## Task details
From the first line of the material through the line containing "Na3VAs2Cl2 (Fmm2), at 0.5 GPa, relaxed in vdW-DF-cx", restate everything word for word and nothing more.

## Provided records
────

Relaxed structures: Na3VAs2Cl2

Hydrostatic pressure was applied to Na3VAs2Cl2. The atoms and the lattice relaxed at each pressure.

Na3VAs2Cl2 (Fmm2), at 0.5 GPa, relaxed in PBE (GPAW):
{"group": "Fmm2", "cell": {"a": 7.377, "b": 10.618, "c": 10.063}, "sites": [["As", "8c", 0, 0.1845, 0.9229], ["Cl", "8d", 0.2472, 0, 0.6695], ["Na", "4a", 0, 0, 0.4272], ["Na", "8b", 0.25, 0.25, 0.1757], ["V", "4a", 0, 0, 0.0364]]}

Na3VAs2Cl2 (Fmm2), at 0.5 GPa, relaxed in AM05 (VASP):
{"group": "Fmm2", "cell": {"a": 7.234, "b": 10.606, "c": 10.015}, "sites": [["As", "8c", 0, 0.1815, 0.9234], ["Cl", "8d", 0.2454, 0, 0.6699], ["Na", "4a", 0, 0, 0.4259], ["Na", "8b", 0.25, 0.25, 0.1745], ["V", "4a", 0, 0, 0.0387]]}

Na3VAs2Cl2 (Fmm2), at 0.5 GPa, relaxed in SCAN (VASP):
{"group": "Fmm2", "cell": {"a": 7.285, "b": 10.441, "c": 9.963}, "sites": [["As", "8c", 0, 0.1858, 0.9228], ["Cl", "8d", 0.2465, 0, 0.6687], ["Na", "4a", 0, 0, 0.428], ["Na", "8b", 0.25, 0.25, 0.1773], ["V", "4a", 0, 0, 0.0346]]}

Na3VAs2Cl2 (Fmm2), at 0.5 GPa, relaxed in vdW-DF-cx (SIESTA):
{"group": "Fmm2", "cell": {"a": 7.162, "b": 10.655, "c": 10.004}, "sites": [["As", "8c", 0, 0.1842, 0.9233], ["Cl", "8d", 0.2421, 0, 0.6714], ["Na", "4a", 0, 0, 0.4226], ["Na", "8b", 0.25, 0.25, 0.1755], ["V", "4a", 0, 0, 0.0372]]}

Na3VAs2Cl2 (Fmm2), at 1 GPa, relaxed in PBE (GPAW):
{"group": "Fmm2", "cell": {"a": 7.28, "b": 10.575, "c": 10.007}, "sites": [["As", "8c", 0, 0.1853, 0.9228], ["Cl", "8d", 0.2445, 0, 0.6701], ["Na", "4a", 0, 0, 0.427], ["Na", "8b", 0.25, 0.25, 0.1753], ["V", "4a", 0, 0, 0.0366]]}

Na3VAs2Cl2 (Fmm2), at 1 GPa, relaxed in AM05 (VASP):
{"group": "Fmm2", "cell": {"a": 7.139, "b": 10.551, "c": 9.97}, "sites": [["As", "8c", 0, 0.1826, 0.9234], ["Cl", "8d", 0.2431, 0, 0.6708], ["Na", "4a", 0, 0, 0.4238], ["Na", "8b", 0.25, 0.25, 0.1746], ["V", "4a", 0, 0, 0.0388]]}

Na3VAs2Cl2 (Fmm2), at 1 GPa, relaxed in SCAN (VASP):
{"group": "Fmm2", "cell": {"a": 7.194, "b": 10.404, "c": 9.909}, "sites": [["As", "8c", 0, 0.1871, 0.9228], ["Cl", "8d", 0.245, 0, 0.6695], ["Na", "4a", 0, 0, 0.4274], ["Na", "8b", 0.25, 0.25, 0.177], ["V", "4a", 0, 0, 0.0339]]}

Na3VAs2Cl2 (Fmm2), at 1 GPa, relaxed in vdW-DF-cx (SIESTA):
{"group": "Fmm2", "cell": {"a": 7.096, "b": 10.597, "c": 9.956}, "sites": [["As", "8c", 0, 0.1855, 0.9231], ["Cl", "8d", 0.2406, 0, 0.6719], ["Na", "4a", 0, 0, 0.4221], ["Na", "8b", 0.25, 0.25, 0.1754], ["V", "4a", 0, 0, 0.037]]}

Na3VAs2Cl2 (Fmm2), at 2 GPa, relaxed in PBE (GPAW):
{"group": "Fmm2", "cell": {"a": 7.124, "b": 10.484, "c": 9.917}, "sites": [["As", "8c", 0, 0.1873, 0.923], ["Cl", "8d", 0.2411, 0, 0.6718], ["Na", "4a", 0, 0, 0.4237], ["Na", "8b", 0.25, 0.25, 0.1751], ["V", "4a", 0, 0, 0.0367]]}

Na3VAs2Cl2 (Fmm2), at 2 GPa, relaxed in AM05 (VASP):
{"group": "Fmm2", "cell": {"a": 6.995, "b": 10.455, "c": 9.878}, "sites": [["As", "8c", 0, 0.1846, 0.9231], ["Cl", "8d", 0.2398, 0, 0.6721], ["Na", "4a", 0, 0, 0.4222], ["Na", "8b", 0.25, 0.25, 0.1744], ["V", "4a", 0, 0, 0.0387]]}

Na3VAs2Cl2 (Fmm2), at 2 GPa, relaxed in SCAN (VASP):
{"group": "Fmm2", "cell": {"a": 7.067, "b": 10.322, "c": 9.807}, "sites": [["As", "8c", 0, 0.1888, 0.9229], ["Cl", "8d", 0.2425, 0, 0.672], ["Na", "4a", 0, 0, 0.4257], ["Na", "8b", 0.25, 0.25, 0.175], ["V", "4a", 0, 0, 0.0345]]}

Na3VAs2Cl2 (Fmm2), at 2 GPa, relaxed in vdW-DF-cx (SIESTA):
{"group": "Fmm2", "cell": {"a": 6.976, "b": 10.509, "c": 9.863}, "sites": [["As", "8c", 0, 0.1873, 0.9229], ["Cl", "8d", 0.2381, 0, 0.6733], ["Na", "4a", 0, 0, 0.4217], ["Na", "8b", 0.25, 0.25, 0.1745], ["V", "4a", 0, 0, 0.0369]]}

────

## Expected answer
Relaxed structures: Na3VAs2Cl2

Hydrostatic pressure was applied to Na3VAs2Cl2. The atoms and the lattice relaxed at each pressure.

Na3VAs2Cl2 (Fmm2), at 0.5 GPa, relaxed in PBE (GPAW):
{"group": "Fmm2", "cell": {"a": 7.377, "b": 10.618, "c": 10.063}, "sites": [["As", "8c", 0, 0.1845, 0.9229], ["Cl", "8d", 0.2472, 0, 0.6695], ["Na", "4a", 0, 0, 0.4272], ["Na", "8b", 0.25, 0.25, 0.1757], ["V", "4a", 0, 0, 0.0364]]}

Na3VAs2Cl2 (Fmm2), at 0.5 GPa, relaxed in AM05 (VASP):
{"group": "Fmm2", "cell": {"a": 7.234, "b": 10.606, "c": 10.015}, "sites": [["As", "8c", 0, 0.1815, 0.9234], ["Cl", "8d", 0.2454, 0, 0.6699], ["Na", "4a", 0, 0, 0.4259], ["Na", "8b", 0.25, 0.25, 0.1745], ["V", "4a", 0, 0, 0.0387]]}

Na3VAs2Cl2 (Fmm2), at 0.5 GPa, relaxed in SCAN (VASP):
{"group": "Fmm2", "cell": {"a": 7.285, "b": 10.441, "c": 9.963}, "sites": [["As", "8c", 0, 0.1858, 0.9228], ["Cl", "8d", 0.2465, 0, 0.6687], ["Na", "4a", 0, 0, 0.428], ["Na", "8b", 0.25, 0.25, 0.1773], ["V", "4a", 0, 0, 0.0346]]}

Na3VAs2Cl2 (Fmm2), at 0.5 GPa, relaxed in vdW-DF-cx (SIESTA):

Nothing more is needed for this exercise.